Fabrication of honeycomb-structured composite material of Pr2O3, Co3O4, and graphene on nickel foam for high-stability supercapacitors

Abstract

Hydrothermal synthesis and annealing process were used to create a honeycomb-structured composite electrode material on nickel foam substrate that contained praseodymium oxide (Pr₂O₃), cobalt oxide (Co₃O₄), and reduced graphene oxide (rGO) (named as Pr₂O₃/Co₃O₄/rGO/NF). The Pr₂O₃/Co₃O₄/rGO/NF (PCGN) composite electrode material was created without the need for a binder and can be employed right away to create a supercapacitor. This honeycomb composite is further grown by the mesh structure of Pr₂O₃ and Co₃O₄, which has good electrical conductivity. This nanomorphology not only improves the specific surface area of the material but also facilitates the improvement of electron transfer efficiency.
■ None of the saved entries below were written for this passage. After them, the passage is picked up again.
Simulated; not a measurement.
{"formula": "Ba6IrPd2Au", "space_group": "R3", "property": "electric field gradients and quadrupole couplings", "method": {"name": "r²SCAN", "program": "our DFT code", "known_error": "In our tests on 74 crystals, none a known magnet or with a U, 83 quadrupole couplings lay typically 10% from the measured ones, but small ones can be far off, and in four salts with nearly degenerate d orbitals Fe's Mössbauer splittings were mostly 1.6 to 3 times too large."}, "notes": ["The gradients are for atoms at rest. Vzz is the tensor's principal value of largest size. A coupling is the size of eQVzz/h, for the isotope's tabulated quadrupole moment Q (Stone, IAEA, INDC(NDS)-0833, 2021). A site's number counts its element's sites in the structure's order. The gradients are calculated with harder PAW data than usual, which can change the gradients at elements other than Au by about a tenth.", "Spin–orbit coupling is left out, which can move the gradients at and beside Ir and Au. In our tests it moved some heavy elements' by next to nothing, and Bi's in Bi₂Se₃ by over half.", "The gradient at Ir is less sure than the known error says. In our repeats of gradients over 0.3 × 10²¹ V/m² that passed our other checks, our DFT code's and VASP's sizes differed by over a quarter at 17 of 48 sites of Ni and 12 of 44 of Ir, against 4% of all others.", "The gradients are those of the magnetic state, whose order, uneven filling of the orbitals or slight distortion can give a site a gradient or an asymmetry that the structure's symmetry forbids. Where it makes a site's atoms differ, the largest is given. An NQR line leaves out the hyperfine field of that order, which would split it."], "caution": "Some of these results are doubtful; see the notes after them.", "values": {"sites": {"Ba1": {"Vzz_1e21_V_per_m2": 6.46, "asymmetry": 0.82, "isotope": "137Ba", "quadrupole_coupling_size_MHz": 36.9, "highest_NQR_line_MHz": 20.4}, "Ba2": {"Vzz_1e21_V_per_m2": 5.71, "asymmetry": 0.81, "isotope": "137Ba", "quadrupole_coupling_size_MHz": 32.6, "highest_NQR_line_MHz": 18.0}, "Pd1": {"Vzz_1e21_V_per_m2": -2.79, "asymmetry": 0.0, "isotope": "105Pd", "quadrupole_coupling_size_MHz": 44.6, "highest_NQR_line_MHz": 13.4}, "Pd2": {"Vzz_1e21_V_per_m2": -0.92, "asymmetry": 0.0, "isotope": "105Pd", "quadrupole_coupling_size_MHz": 14.7, "highest_NQR_line_MHz": 4.42}}}, "structure": {"cell": {"a": 7.868, "c": 22.415}, "sites": [["Ba", "9b", 0.0051, 0.326, 0], ["Ba", "9b", 0.0083, 0.6963, 0.8408], ["Ir", "3a", 0, 0, 0.9241], ["Pd", "3a", 0, 0, 0.2529], ["Pd", "3a", 0, 0, 0.7461], ["Au", "3a", 0, 0, 0.4246]], "relaxed_in": "r²SCAN", "starting_structure": "a calculated one from the Alexandria database"}, "ground_state": {"method": "r²SCAN", "program": "our DFT code", "energy_above_hull_meV_per_atom": 57, "magnetic_order": "ferromagnetic", "kind_of_order_is_decided_in_this_method": false}, "notes_on_the_results": {"notes": ["At Au, a coarser mesh of k-points changes the gradient by 12%.", "By Löwdin's projections, Au's d orbitals hold 9.74 electrons, and dxy + dx²−y² − (dxz + dyz)/2 − dz² is 0.00, with z along the axis of Vzz. These counts move charge from anions to cations, so they compare only between sites with like neighbours, and to about 0.03 electron. A positive imbalance makes Vzz more positive, but uneven p orbitals, which aren't counted, often outweigh it.", "The gradient at Pd1 and Pd2 is what is left of large parts that cancel. In our repeats of gradients over 0.3 × 10²¹ V/m² that passed our other checks, our DFT code's and VASP's sizes differed by over a quarter at 3 of 36 sites of Pd and 12 of 55 of Pt.", "At Ba1, Ba2, Ir, Pd1 and Pd2, a coarser mesh of k-points may change the gradient by up to a quarter, or by 0.04 × 10²¹ V/m² where it is small.", "Where the asymmetry is near 1, Vzz's sign and axis say little.", "The remaining notes are on the crystal's structure and ground state.", "The magnetic order is undecided, since no order with opposed spins was tried. DFT often gives a metal weak moments that the real one lacks, so this one's may not be real."]}, "run_times": {"this_property": ["Our DFT code, r²SCAN single point with electric field gradients, 2 runs (10 atoms, spin-polarised, 800 eV cutoff): 13 min (448 k-points) and 42 min (11×11×11 k-mesh) on 16 vCPUs (AMD EPYC).", "Our DFT code, r²SCAN single point (10 atoms, 245 k-points, spin-polarised): 1.8 min on 16 vCPUs (AMD EPYC).", "Together these used 15 vCPU-hours."]}}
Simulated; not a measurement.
{"property": "how strain changes a point defect's energies", "host": "rock-salt TaC", "formula": "TaC", "defect": "In on a site of Ta", "symbol": "In_Ta", "method": "Plane-wave PAW DFT, in a supercell of 128 sites with 6×6×6 k-points, Methfessel–Paxton smearing of 0.2 eV and the defect's own symmetry, at 0 K and without vibrations, dispersion or spin–orbit coupling. It started on that site and was rattled and relaxed, and no other site was searched. PBEsol relaxed the atoms to 0.005 eV/Å without strain, and to 0.01 at each strain of the series. r²SCAN and RPBE each moved the atoms again, without strain. Each method has its own lattice and elastic constants, and its cutoff's middle is 390 eV in PBEsol, 450 eV in r²SCAN and 390 eV in RPBE. Each relaxed cell was searched for lower electronic states of that symmetry. A strained one starts from the unstrained structure and magnetic order, so another form may come lower under strain. Dipoles come from the stress less the perfect supercell's, averaged over the defect's own symmetry.", "known_error": "On about 4×4×4 k-points the main method (PBEsol, or RPBE in Fe, Co and Ni) missed 63 measured volumes of solutes and vacancies in elemental metals by just over 25% of their mean size on average, with every clear sign right, which narrowly fails a mark that was set beforehand. It was worst in iron and for both vacancies that were checked, whose contractions came out about twice the measured ones. No compound was checked. The series' departures from straight lines depend on the k-mesh, and are unsure.", "definitions": "Strain and stress are positive in tension. The conventional cell's a lies along x and its b in the plane of x and y, and tensors are listed as xx, yy, zz, yz, xz and xy. The elastic dipole is minus the formation energy's slope in the strain, with the atoms' chemical potentials fixed. The relaxation volume is that energy's slope in the pressure, where 1 Å³ is 6.24 meV/GPa. It's the crystal's change of volume at a fixed number of sites. Under biaxial strain the crystal is a film on the named plane with a free face, and under uniaxial stress a bar along the named direction with free sides, both by linear elasticity.", "notes": [], "host_crystal": {"space_group": "Fm-3m", "a_b_c_Å": {"PBEsol": [4.439, 4.439, 4.439], "r²SCAN": [4.462, 4.462, 4.462], "RPBE": [4.495, 4.495, 4.495]}, "volume_per_atom_Å3": {"PBEsol": 10.93, "r²SCAN": 11.1, "RPBE": 11.36}, "bulk_modulus_GPa": {"PBEsol": 341, "r²SCAN": 336, "RPBE": 310}, "elastic_constants_in_PBEsol_GPa": {"C11": 774, "C12": 125, "C44": 185}}, "structure_in_PBEsol": {"point_group_within_0.04_Å": "m-3m", "in_words": "One In has 6 C at 2.28 Å, and lies on a site of Ta, which in the perfect crystal has 6 neighbours at a mean 2.22 Å.", "nearest_atoms_Å": ["In 0.00 0.00 0.00", "C 2.28 0.00 0.00", "C 0.00 0.00 -2.28", "C 0.00 0.00 2.28", "C 0.00 -2.28 0.00", "C 0.00 2.28 0.00", "C -2.28 0.00 0.00"]}, "Bader_charges_and_volumes_in_PBEsol": "In +1.39 e and 11.2 Å³; the perfect host's C -1.86 e and 10.9 Å³; the perfect host's Ta +1.86 e and 10.9 Å³", "elastic_dipole_eV": {"PBEsol": [8.7, 8.7, 8.7, 0.0, 0.0, 0.0], "r²SCAN": [8.9, 8.9, 8.9, 0.0, 0.0, 0.0], "RPBE": [8.8, 8.8, 8.8, 0.0, 0.0, 0.0]}, "relaxation_volume_Å3": {"PBEsol": 4.1, "r²SCAN": 4.2, "RPBE": 4.6}, "slopes_of_the_formation_energy": {"meV_per_%_of_biaxial_strain": {"(0 0 1)": {"PBEsol": -146, "r²SCAN": -146, "RPBE": -146}}, "meV_per_%_of_strain_under_uniaxial_stress": {"[1 0 0]": {"PBEsol": -63, "r²SCAN": -62, "RPBE": -62}}}, "agreement_of_the_methods": "Each of the defect's volumes and slopes has 3 methods. Of the 3 that aren't close to zero, they agree on every sign, and their range is a median 2% of the largest size.", "series_in_PBEsol": {"hydrostatic_pressure": {"volume_change_%": [-1.5, 0.0, 1.5], "pressure_GPa": [5.29, 0.0, -4.95], "defect": {"change_in_formation_energy_meV": [130, 0, -131], "mean_distance_from_In_to_its_6_nearest_C_Å": [2.269, 2.282, 2.296]}}, "biaxial_strain_on_(0 0 1)": {"strain_%": [-2.0, -1.0, 0.0, 1.0, 2.0], "stress_GPa": [-19.39, -9.12, 0.0, 8.07, 15.18], "volume_change_per_unit_strain": 1.68, "defect": {"change_in_formation_energy_meV": [269, 141, 0, -151, -311], "mean_distance_from_In_to_its_6_nearest_C_Å": [2.253, 2.267, 2.282, 2.297, 2.313]}}, "uniaxial_stress_along_[1 0 0]": {"strain_%": [-1.0, 0.0, 1.0], "stress_GPa": [-7.78, 0.0, 7.0], "volume_change_per_unit_strain": 0.72, "defect": {"change_in_formation_energy_meV": [60, 0, -67], "mean_distance_from_In_to_its_6_nearest_C_Å": [2.276, 2.282, 2.289]}}}, "run_times": ["PBEsol relaxation, in the DFT code (128 atoms): 44 s on 32 vCPUs (AMD EPYC).", "PBEsol relaxation and search for lower states of the perfect supercell, in the DFT code (128 atoms): 142 s on 32 vCPUs (Intel Xeon).", "PBEsol relaxation and search for lower states, in the DFT code (128 atoms): 490 s on 32 vCPUs (AMD EPYC).", "PBEsol relaxations and searches for lower states under strain of the perfect supercell, in the DFT code, 3 runs (128 atoms): 517 to 1,836 s each on 32 vCPUs (AMD EPYC, Intel Xeon).", "PBEsol relaxations and searches for lower states under strain, in the DFT code, 3 runs (128 atoms): 958 to 2,537 s each on 32 vCPUs (AMD EPYC, AMD EPYC 9755).", "r²SCAN relaxation and search for lower states of the perfect supercell, in the DFT code (128 atoms): 193 s on 32 vCPUs (AMD EPYC).", "r²SCAN relaxation and search for lower states, in the DFT code (128 atoms): 871 s on 32 vCPUs (AMD EPYC).", "RPBE relaxation and search for lower states of the perfect supercell, in the DFT code (128 atoms): 167 s on 32 vCPUs (Intel Xeon).", "RPBE relaxation and search for lower states, in the DFT code (128 atoms): 1,162 s on 32 vCPUs (Intel Xeon)."]}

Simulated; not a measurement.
{"material": "amorphous As₂₉Ge₁₈Ga₉S₃₅.₂Te₈.₈", "family": "chalcogenide glasses", "design": {"Ge": 18, "As": 29, "Sb": 0, "Si": 0, "Ga": 9, "chalcogens": {"S": 80, "Te": 20}}, "nominal_atomic_percent": {"As": 29, "Ge": 18, "Ga": 9, "S": 35.2, "Te": 8.8}, "method": "One small cell of this glass, which a learned potential quenched from the melt. r²SCAN-D3 in the DFT code relaxed the atoms without spin, in a cell whose volume the potential had set, and HSE06 was run on the result. A gap lies between a cell's highest filled and lowest empty levels at Γ. The gap without tail states leaves about four orbitals per hundred atoms out of each band. The formation energy is from the elements' crystals, with no correction. The quench is many orders of magnitude faster than any real melt's, and the glass has no hydrogen or pores, so a deposited film may be denser or lighter. This composition may crystallise or unmix when it is really melted. In tests r²SCAN-D3 lowered the potential's resting cells by 20 to 75 meV/atom, so the potential's structures are approximate.", "check_against_measurements": "None of these values has been checked against measurements.", "atoms_in_the_cell": {"As": 23, "Ga": 7, "Ge": 15, "S": 28, "Te": 7}, "shows_crystalline_order": false, "formation_energy_ev_per_atom": -0.187, "r2scan_gap_ev": 0.356, "r2scan_gap_without_tail_states_ev": 1.522, "hse06_gap_ev": 0.652, "hse06_gap_without_tail_states_ev": 1.954, "relaxation": {"converged": true, "steps": 15, "energy_change_ev": -1.89, "largest_force_left_ev_per_angstrom": 0.036}, "structure_from_the_learned_potential": {"cubic_cell_side_angstrom": 12.854, "positions_angstrom": {"As": [[2.42, 0.915, 9.699], [3.826, 4.54, 11.403], [2.453, 6.283, 12.643], [9.035, 7.3, 11.095], [4.774, 1.778, 9.587], [8.049, 11.785, 0.937], [8.115, 9.618, 10.932], [6.544, 10.054, 12.811], [12.076, 10.372, 3.261], [9.888, 10.513, 12.687], [5.832, 11.265, 3.541], [9.72, 9.601, 3.368], [9.846, 8.414, 1.211], [12.363, 0.939, 7.574], [12.415, 8.775, 10.82], [0.27, 9.923, 6.808], [11.731, 11.888, 1.283], [0.697, 12.26, 6.03], [7.572, 0.471, 11.919], [7.347, 6.12, 9.729], [11.328, 12.055, 4.919], [10.671, 10.365, 6.659], [12.345, 12.483, 9.681]], "Ga": [[3.593, 8.387, 9.487], [1.841, 0.435, 0.107], [8.196, 6.753, 4.303], [1.61, 6.067, 4.86], [6.113, 0.482, 6.546], [4.141, 3.514, 5.441], [5.054, 6.41, 6.504]], "Ge": [[5.226, 1.215, 11.974], [12.509, 4.651, 7.573], [11.901, 2.519, 1.615], [7.28, 3.286, 4.148], [11.116, 4.457, 4.297], [5.633, 6.258, 11.453], [7.486, 8.192, 7.85], [8.349, 2.748, 12.741], [4.988, 0.809, 3.04], [7.389, 8.148, 1.225], [2.608, 3.464, 2.383], [0.895, 6.686, 10.774], [4.105, 8.204, 2.845], [0.596, 10.314, 9.19], [1.119, 5.293, 1.552]], "S": [[5.656, 12.771, 8.732], [11.931, 4.648, 0.893], [1.911, 3.765, 4.651], [3.854, 10.314, 3.882], [6.668, 6.12, 0.602], [7.256, 1.489, 2.866], [8.767, 4.784, 3.264], [4.822, 3.227, 0.16], [2.766, 10.493, 9.506], [10.931, 2.207, 3.568], [3.998, 12.502, 0.102], [10.155, 7.831, 4.659], [1.537, 2.057, 11.395], [4.232, 1.21, 5.404], [0.607, 11.349, 12.852], [3.57, 7.272, 4.993], [5.109, 8.412, 7.72], [0.708, 6.945, 2.977], [0.178, 6.556, 6.553], [1.126, 1.563, 2.07], [5.434, 4.465, 3.83], [4.608, 8.247, 11.517], [10.618, 3.988, 6.599], [4.32, 4.52, 7.406], [7.36, 6.238, 6.365], [2.374, 6.54, 9.132], [6.769, 11.353, 5.565], [6.641, 8.194, 3.375]], "Te": [[7.875, 2.37, 6.501], [9.979, 11.868, 8.704], [10.71, 7.738, 9.111], [1.55, 2.643, 7.774], [7.91, 3.538, 10.119], [12.075, 4.755, 10.176], [10.774, 1.553, 12.345]]}}, "structure_relaxed_by_dft": {"cubic_cell_side_angstrom": 12.854, "positions_angstrom": {"As": [[2.221, 1.019, 9.823], [3.97, 4.625, 11.278], [2.671, 6.326, 12.586], [9.142, 7.405, 11.265], [4.642, 1.688, 9.51], [8.106, 12.018, 1.001], [8.153, 9.724, 11.013], [6.572, 10.295, 0.041], [12.194, 10.037, 3.184], [9.843, 10.566, 0.013], [5.255, 11.372, 3.312], [9.778, 9.579, 3.481], [9.82, 8.467, 1.308], [12.385, 0.695, 7.435], [12.53, 8.762, 10.955], [0.302, 9.766, 6.871], [11.857, 11.676, 1.3], [0.953, 11.993, 6.057], [7.584, 0.554, 11.794], [7.575, 6.127, 9.861], [11.672, 11.886, 4.78], [10.768, 10.264, 6.512], [12.364, 12.457, 9.625]], "Ga": [[3.773, 8.622, 9.492], [1.863, 0.47, 0.211], [8.07, 6.773, 4.345], [1.55, 5.993, 4.854], [5.874, 0.435, 6.441], [4.042, 3.589, 5.573], [4.917, 6.509, 6.624]], "Ge": [[5.225, 1.308, 11.924], [12.46, 4.501, 7.614], [11.852, 2.446, 1.534], [7.002, 3.315, 4.086], [11.051, 4.294, 4.313], [5.751, 6.35, 11.458], [7.611, 7.912, 7.883], [8.432, 2.821, 12.648], [4.537, 0.983, 3.11], [7.365, 8.312, 1.28], [2.742, 3.073, 2.53], [1.065, 6.68, 10.728], [3.835, 8.064, 2.973], [0.63, 10.264, 9.239], [1.526, 5.095, 1.458]], "S": [[5.5, 12.674, 8.62], [12.228, 4.606, 1.071], [1.846, 3.721, 4.646], [3.31, 10.319, 3.608], [6.816, 6.229, 0.585], [6.646, 1.673, 2.613], [8.636, 4.742, 3.41], [4.947, 3.372, 0.065], [2.793, 10.647, 9.585], [10.683, 2.149, 3.368], [4.054, 12.769, 0.414], [10.145, 7.619, 4.544], [1.641, 2.197, 11.619], [3.982, 1.301, 5.409], [0.857, 11.279, 0.142], [3.339, 7.371, 5.245], [5.314, 8.488, 7.735], [1.194, 6.908, 2.795], [0.162, 6.386, 6.582], [1.02, 1.454, 2.169], [5.149, 4.567, 3.844], [5.028, 8.447, 11.369], [10.711, 3.609, 6.616], [4.284, 4.575, 7.529], [7.211, 6.159, 6.358], [2.524, 6.82, 9.058], [6.329, 11.393, 5.275], [6.639, 8.297, 3.418]], "Te": [[7.599, 2.374, 6.379], [10.063, 11.898, 8.475], [10.726, 7.987, 9.274], [1.531, 2.533, 7.728], [8.264, 3.621, 9.971], [12.307, 4.695, 10.251], [10.836, 1.545, 12.221]]}}, "run_times": ["a learned potential's quench at 0.5 K/ps in LAMMPS, 4 melts to a run, 4 runs (400 to 401 atoms): 7,686 to 8,799 s each on 4 vCPUs (AMD EPYC).", "a learned potential's quench of 6 small cells in LAMMPS (79 atoms): 335 s on 4 vCPUs (AMD EPYC).", "r²SCAN-D3 relaxation, 6 runs (79 to 80 atoms): 101 to 228 s each on 16 vCPUs (AMD EPYC).", "r²SCAN-D3 single point, 6 runs (79 to 80 atoms): 9 to 15 s each on 16 vCPUs (AMD EPYC).", "HSE06 single point, 6 runs (79 to 80 atoms): 21 to 36 s each on 16 vCPUs (AMD EPYC)."]}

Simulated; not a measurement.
{"formula": "CaTaN2", "space_group": "R-3m", "property": "relaxed structure and formation energy", "method": {"name": "r²SCAN", "program": "dft", "known_error": "On compounds other than oxides and halides in our tests, it missed measured formation enthalpies by 0.06 eV per atom and volumes by 1.6% on average. Its competing phases and elements may have used any of our builds. Put on one zero, their energies agreed within 0.13 meV per atom in nine of ten, but about one magnetic run in fifty ended in another state."}, "notes": ["A learned potential took the relaxation's first steps, and DFT finished it. No distortion of lower symmetry was looked for, except any that an order of spins or orbitals brings, so the crystal may be unstable against one.", "The values with spin–orbit coupling rest on a further run, with no atom moved. All the others leave it out.", "The hull is built from a list of measured and predicted phases of these elements, in the same method. Most of those were relaxed by a learned potential and then loosely by DFT, which in a few left the potential's cell as it was.", "In our tests the cohesive energies of 22 transition metals missed by 0.4 eV per atom on average, and a compound carries its elements' errors in proportion.", "The states at the Fermi level are averaged over about 0.1 eV.", "The formation energy is relative to fcc Ca, bcc Ta and N₂ molecules.", "Our list of phases has no other structure of this formula, so none was compared."], "values": {"formation_energy_eV_per_atom": -1.433, "energy_above_hull_meV_per_atom": 16, "cohesive_energy_eV_per_atom": 6.34, "band_gap_eV": 0.0, "states_at_fermi_level_per_eV_per_atom": 0.31, "unenhanced_sommerfeld_coefficient_mJ_per_K2_per_mol_of_atoms": 0.72, "density_g_per_cm3": 8.61, "volume_Å3_per_atom": 12.01, "magnetic_order": "none", "formation_energy_with_spin_orbit_eV_per_atom": -1.428, "band_gap_with_spin_orbit_eV": 0.0, "states_at_fermi_level_with_spin_orbit_per_eV_per_atom": 0.31, "dimensions_of_bonding": 3, "is_polar": false, "nearest_neighbours_Å": {"Ta–N": 2.17, "Ca–N": 2.42}, "neighbours": {"Ca": "6 N at 2.42 Å [CaN₆ octahedron, angles 81 to 99°]", "Ta": "6 N at 2.17 Å and 6 Ta at 3.16 Å [TaN₆ octahedron, angles 87 to 93°]", "N": "3 Ta at 2.17 Å and 3 Ca at 2.42 Å"}, "shortest_distances_of_other_pairs_Å": {"Ca–Ca": 3.16, "Ca–Ta": 3.32}, "lowest_mixture_of_other_formulas": [{"formula": "Ca2TaN3", "space_group": "Cmc2_1", "share_of_atoms": 0.75, "formation_energy_eV_per_atom": -1.48, "structure_is_by_analogy": true}, {"formula": "TaN", "space_group": "P-62m", "share_of_atoms": 0.25, "formation_energy_eV_per_atom": -1.359, "structure_is_from": "the Materials Project"}], "energy_above_that_mixture_meV_per_atom": 16}, "measured": ["Measured: formation enthalpy -643.7 kJ/mol (powder, high-temperature oxide melt drop solution calorimetry)."], "structure": {"cell": {"a": 3.163, "c": 16.639}, "sites": [["Ca", "3a", 0, 0, 0], ["Ta", "3b", 0, 0, 0.5], ["N", "6c", 0, 0, 0.2375]], "relaxed_in": "r²SCAN", "before_relaxation": {"source": "a calculated one, made by putting other elements into a structure from the Materials Project or the Crystallography Open Database and relaxing it with the learned potential PET-OMat", "space_group": "R-3m", "cell": {"a": 3.183, "c": 16.705}, "sites": [["Ca", "3a", 0, 0, 0], ["Ta", "3b", 0, 0, 0.5], ["N", "6c", 0, 0, 0.2375]]}}, "notes_on_the_results": {"notes": ["Through its 6 N, Ca shares edges with 6 Ca and 6 Ta, and corners with 6 Ta. Through its 6 N, Ta shares edges with 6 Ca and 6 Ta, and corners with 6 Ca.", "The relaxed crystal is itself among the listed phases, one from OQMD.", "No lower state came from starting with parallel spins."]}, "run_times": {"relaxation_and_ground_state": ["The learned potential PET-MAD, first guess at the structure, which DFT may not use (4 atoms): 9 s on 4 vCPUs (Intel Xeon).", "r²SCAN single point, 4 runs (4 atoms): from 5 s to 6 s (both of those: 864 k-points, spin-polarised, light settings) on 4 vCPUs (Intel Xeon), summing to 22 s.", "r²SCAN relaxation, 2 runs (4 atoms, 5 steps): 8 s (864 k-points) and 15 s (4,624 k-points) on 4 vCPUs.", "r²SCAN single point with band energies (4 atoms, 1,323 k-points, bands at 438 k-points): 8 s on 4 vCPUs (AMD EPYC 9R45).", "r²SCAN single point with density of states (4 atoms, 2,916 k-points): 5 s on 4 vCPUs (AMD EPYC 9R45).", "r²SCAN+SOC single point with density of states (4 atoms, 2,916 k-points): 21 s on 4 vCPUs (Intel Xeon 6975P-C).", "Together these used 5.9 vCPU-minutes."]}}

The synthesized electrode material has excellent electrochemical properties due to its special morphology and excellent conductivity, and its performance is better than that of praseodymium oxide and cobalt oxide alone, with a specific capacitance of 3316 F g⁻¹ in the three-electrode system at a current density of 1 A g⁻¹. After forming a symmetrical supercapacitor device, the energy density is 74.8 W h kg⁻¹ and the power density is 300 W kg⁻¹ at 0.5 A g⁻¹. The capacitance retention is 82% even after 35 000 cycles at 2 A g⁻¹.